▸ **Task instructions**: Reproduce the complete set of records, exactly as they appear.

▸ **Dataset records**:
Relaxed structures: CsSbP2O8

One point defect at a time was put into CsSbP2O8: O vacancy (4-fold site); P vacancy. The perfect cell has 36 atoms. Its lattice was held, and the atoms relaxed.

CsSbP2O8 (P-3), relaxed in r2SCAN (VASP):
{"group": "P-3", "cell": {"a": 4.847, "c": 9.242}, "sites": [["Cs", "1a", 0, 0, 0], ["O", "2d", "1/3", "2/3", 0.1521], ["O", "6g", 0.0556, 0.3502, 0.3741], ["P", "2d", "1/3", "2/3", 0.3118], ["Sb", "1b", 0, 0, 0.5]]}

A neutral O vacancy (4-fold site) in CsSbP2O8 (P-3), 36-atom cell, relaxed in r2SCAN (VASP):
{"group": "R3", "cell": {"a": 8.394, "c": 27.726}, "sites": [["Cs", "9b", 0.0088, 0.334, 0.6672], ["O", "3a", 0, 0, 0.6156], ["O", "3a", 0, 0, 0.9491], ["O", "9b", 0.001, 0.6633, 0.0502], ["O", "9b", 0.0786, 0.1991, 0.2097], ["O", "9b", 0.0802, 0.1981, 0.8752], ["O", "9b", 0.0813, 0.1982, 0.5416], ["O", "9b", 0.1972, 0.7856, 0.7903], ["O", "9b", 0.1985, 0.7854, 0.1239], ["O", "9b", 0.1989, 0.7864, 0.4581], ["P", "3a", 0, 0, 0.2336], ["P", "3a", 0, 0, 0.5622], ["P", "3a", 0, 0, 0.8957], ["P", "9b", 0.0003, 0.665, 0.1037], ["Sb", "9b", 0.0006, 0.3316, 0.1668]]}

A neutral O vacancy (4-fold site) in CsSbP2O8 (P-3), 36-atom cell, relaxed in PBEsol (VASP):
{"group": "R3", "cell": {"a": 8.406, "c": 27.624}, "sites": [["Cs", "9b", 0.0005, 0.3446, 0.6659], ["O", "3a", 0, 0, 0.0496], ["O", "3a", 0, 0, 0.3831], ["O", "9b", 0.0045, 0.6702, 0.2844], ["O", "9b", 0.0812, 0.5489, 0.5437], ["O", "9b", 0.0822, 0.5481, 0.8759], ["O", "9b", 0.0828, 0.5491, 0.2101], ["O", "9b", 0.1998, 0.0832, 0.1242], ["O", "9b", 0.2, 0.0849, 0.4579], ["O", "9b", 0.201, 0.0802, 0.7892], ["P", "3a", 0, 0, 0.1037], ["P", "3a", 0, 0, 0.4372], ["P", "3a", 0, 0, 0.7655], ["P", "9b", 0.002, 0.6684, 0.2303], ["Sb", "9b", 0.0022, 0.3348, 0.4999]]}

A neutral P vacancy in CsSbP2O8 (P-3), 36-atom cell, spin-polarized, relaxed in r2SCAN (VASP):
35
Lattice="0 7.2698 4.1972 0 7.2698 -4.1972 -9.2422 4.8465 0" pbc="T T T"
Cs -9.143 12.128 -4.118
O -3.433 8.841 -4.003
O -3.414 11.103 -2.969
P -2.841 9.665 -2.822
O -1.36 9.66 -2.841
O -5.744 7.848 -2.734
O -5.828 12.625 -2.734
O -3.402 9.101 -1.496
O -3.355 4.376 -1.448
P -6.278 7.29 -1.379
P -6.33 12.07 -1.364
O -7.759 7.303 -1.349
O -7.81 12.028 -1.324
O -5.723 5.836 -1.236
O -5.694 10.662 -1.203
O -5.654 8.126 -0.229
O -5.78 12.991 -0.232
Sb -4.602 4.808 0.014
Cs -9.239 9.615 -0.006
Sb -4.493 9.713 0.039
Cs -0.025 9.704 -0.001
Sb -4.585 14.542 -0.01
O -3.444 11.397 0.213
O -3.343 6.341 0.437
O -3.156 9.051 1.246
O -3.345 13.643 1.226
O -1.331 12.149 1.379
P -2.811 12.183 1.388
O -3.885 7.104 1.469
O -5.784 10.275 1.45
O -3.34 6.63 2.73
O -7.815 9.669 2.799
P -6.334 9.68 2.77
O -5.749 8.244 2.937
O -5.759 10.534 3.946

A neutral P vacancy in CsSbP2O8 (P-3), 36-atom cell, spin-polarized, relaxed in PBEsol (VASP):
35
Lattice="0 7.2796 4.2029 0 7.2796 -4.2029 -9.208 4.8531 0" pbc="T T T"
Cs -9.076 12.137 -4.085
O -3.409 8.869 -4.042
O -3.374 11.133 -2.965
O -1.318 9.665 -2.856
P -2.811 9.674 -2.834
O -5.753 7.886 -2.738
O -5.819 12.663 -2.738
O -3.379 9.09 -1.51
O -3.316 4.371 -1.448
P -6.274 7.301 -1.374
P -6.315 12.083 -1.36
O -5.708 5.835 -1.26
O -7.767 7.298 -1.345
O -7.808 12.036 -1.319
O -5.671 10.665 -1.217
O -5.653 8.133 -0.209
O -5.776 13.006 -0.209
Sb -4.589 4.804 0.009
Cs -9.181 9.595 -0.024
Sb -4.458 9.726 0.049
Cs -0.052 9.73 -0.006
Sb -4.575 14.569 0.001
O -3.429 11.448 0.187
O -3.318 6.36 0.455
O -3.127 9.058 1.242
O -3.307 13.689 1.245
O -5.783 10.311 1.45
P -2.782 12.208 1.384
O -1.289 12.171 1.374
O -3.852 7.105 1.481
O -3.317 6.629 2.731
O -7.827 9.675 2.798
P -6.334 9.691 2.768
O -5.746 8.241 2.923
O -5.769 10.537 3.973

▸ **Task output**:
Relaxed structures: CsSbP2O8

One point defect at a time was put into CsSbP2O8: O vacancy (4-fold site); P vacancy. The perfect cell has 36 atoms. Its lattice was held, and the atoms relaxed.

CsSbP2O8 (P-3), relaxed in r2SCAN (VASP):
{"group": "P-3", "cell": {"a": 4.847, "c": 9.242}, "sites": [["Cs", "1a", 0, 0, 0], ["O", "2d", "1/3", "2/3", 0.1521], ["O", "6g", 0.0556, 0.3502, 0.3741], ["P", "2d", "1/3", "2/3", 0.3118], ["Sb", "1b", 0, 0, 0.5]]}

A neutral O vacancy (4-fold site) in CsSbP2O8 (P-3), 36-atom cell, relaxed in r2SCAN (VASP):
{"group": "R3", "cell": {"a": 8.394, "c": 27.726}, "sites": [["Cs", "9b", 0.0088, 0.334, 0.6672], ["O", "3a", 0, 0, 0.6156], ["O", "3a", 0, 0, 0.9491], ["O", "9b", 0.001, 0.6633, 0.0502], ["O", "9b", 0.0786, 0.1991, 0.2097], ["O", "9b", 0.0802, 0.1981, 0.8752], ["O", "9b", 0.0813, 0.1982, 0.5416], ["O", "9b", 0.1972, 0.7856, 0.7903], ["O", "9b", 0.1985, 0.7854, 0.1239], ["O", "9b", 0.1989, 0.7864, 0.4581], ["P", "3a", 0, 0, 0.2336], ["P", "3a", 0, 0, 0.5622], ["P", "3a", 0, 0, 0.8957], ["P", "9b", 0.0003, 0.665, 0.1037], ["Sb", "9b", 0.0006, 0.3316, 0.1668]]}

A neutral O vacancy (4-fold site) in CsSbP2O8 (P-3), 36-atom cell, relaxed in PBEsol (VASP):
{"group": "R3", "cell": {"a": 8.406, "c": 27.624}, "sites": [["Cs", "9b", 0.0005, 0.3446, 0.6659], ["O", "3a", 0, 0, 0.0496], ["O", "3a", 0, 0, 0.3831], ["O", "9b", 0.0045, 0.6702, 0.2844], ["O", "9b", 0.0812, 0.5489, 0.5437], ["O", "9b", 0.0822, 0.5481, 0.8759], ["O", "9b", 0.0828, 0.5491, 0.2101], ["O", "9b", 0.1998, 0.0832, 0.1242], ["O", "9b", 0.2, 0.0849, 0.4579], ["O", "9b", 0.201, 0.0802, 0.7892], ["P", "3a", 0, 0, 0.1037], ["P", "3a", 0, 0, 0.4372], ["P", "3a", 0, 0, 0.7655], ["P", "9b", 0.002, 0.6684, 0.2303], ["Sb", "9b", 0.0022, 0.3348, 0.4999]]}

A neutral P vacancy in CsSbP2O8 (P-3), 36-atom cell, spin-polarized, relaxed in r2SCAN (VASP):
35
Lattice="0 7.2698 4.1972 0 7.2698 -4.1972 -9.2422 4.8465 0" pbc="T T T"
Cs -9.143 12.128 -4.118
O -3.433 8.841 -4.003
O -3.414 11.103 -2.969
P -2.841 9.665 -2.822
O -1.36 9.66 -2.841
O -5.744 7.848 -2.734
O -5.828 12.625 -2.734
O -3.402 9.101 -1.496
O -3.355 4.376 -1.448
P -6.278 7.29 -1.379
P -6.33 12.07 -1.364
O -7.759 7.303 -1.349
O -7.81 12.028 -1.324
O -5.723 5.836 -1.236
O -5.694 10.662 -1.203
O -5.654 8.126 -0.229
O -5.78 12.991 -0.232
Sb -4.602 4.808 0.014
Cs -9.239 9.615 -0.006
Sb -4.493 9.713 0.039
Cs -0.025 9.704 -0.001
Sb -4.585 14.542 -0.01
O -3.444 11.397 0.213
O -3.343 6.341 0.437
O -3.156 9.051 1.246
O -3.345 13.643 1.226
O -1.331 12.149 1.379
P -2.811 12.183 1.388
O -3.885 7.104 1.469
O -5.784 10.275 1.45
O -3.34 6.63 2.73
O -7.815 9.669 2.799
P -6.334 9.68 2.77
O -5.749 8.244 2.937
O -5.759 10.534 3.946

A neutral P vacancy in CsSbP2O8 (P-3), 36-atom cell, spin-polarized, relaxed in PBEsol (VASP):
35
Lattice="0 7.2796 4.2029 0 7.2796 -4.2029 -9.208 4.8531 0" pbc="T T T"
Cs -9.076 12.137 -4.085
O -3.409 8.869 -4.042
O -3.374 11.133 -2.965
O -1.318 9.665 -2.856
P -2.811 9.674 -2.834
O -5.753 7.886 -2.738
O -5.819 12.663 -2.738
O -3.379 9.09 -1.51
O -3.316 4.371 -1.448
P -6.274 7.301 -1.374
P -6.315 12.083 -1.36
O -5.708 5.835 -1.26
O -7.767 7.298 -1.345
O -7.808 12.036 -1.319
O -5.671 10.665 -1.217
O -5.653 8.133 -0.209
O -5.776 13.006 -0.209
Sb -4.589 4.804 0.009
Cs -9.181 9.595 -0.024
Sb -4.458 9.726 0.049
Cs -0.052 9.73 -0.006
Sb -4.575 14.569 0.001
O -3.429 11.448 0.187
O -3.318 6.36 0.455
O -3.127 9.058 1.242
O -3.307 13.689 1.245
O -5.783 10.311 1.45
P -2.782 12.208 1.384
O -1.289 12.171 1.374
O -3.852 7.105 1.481
O -3.317 6.629 2.731
O -7.827 9.675 2.798
P -6.334 9.691 2.768
O -5.746 8.241 2.923
O -5.769 10.537 3.973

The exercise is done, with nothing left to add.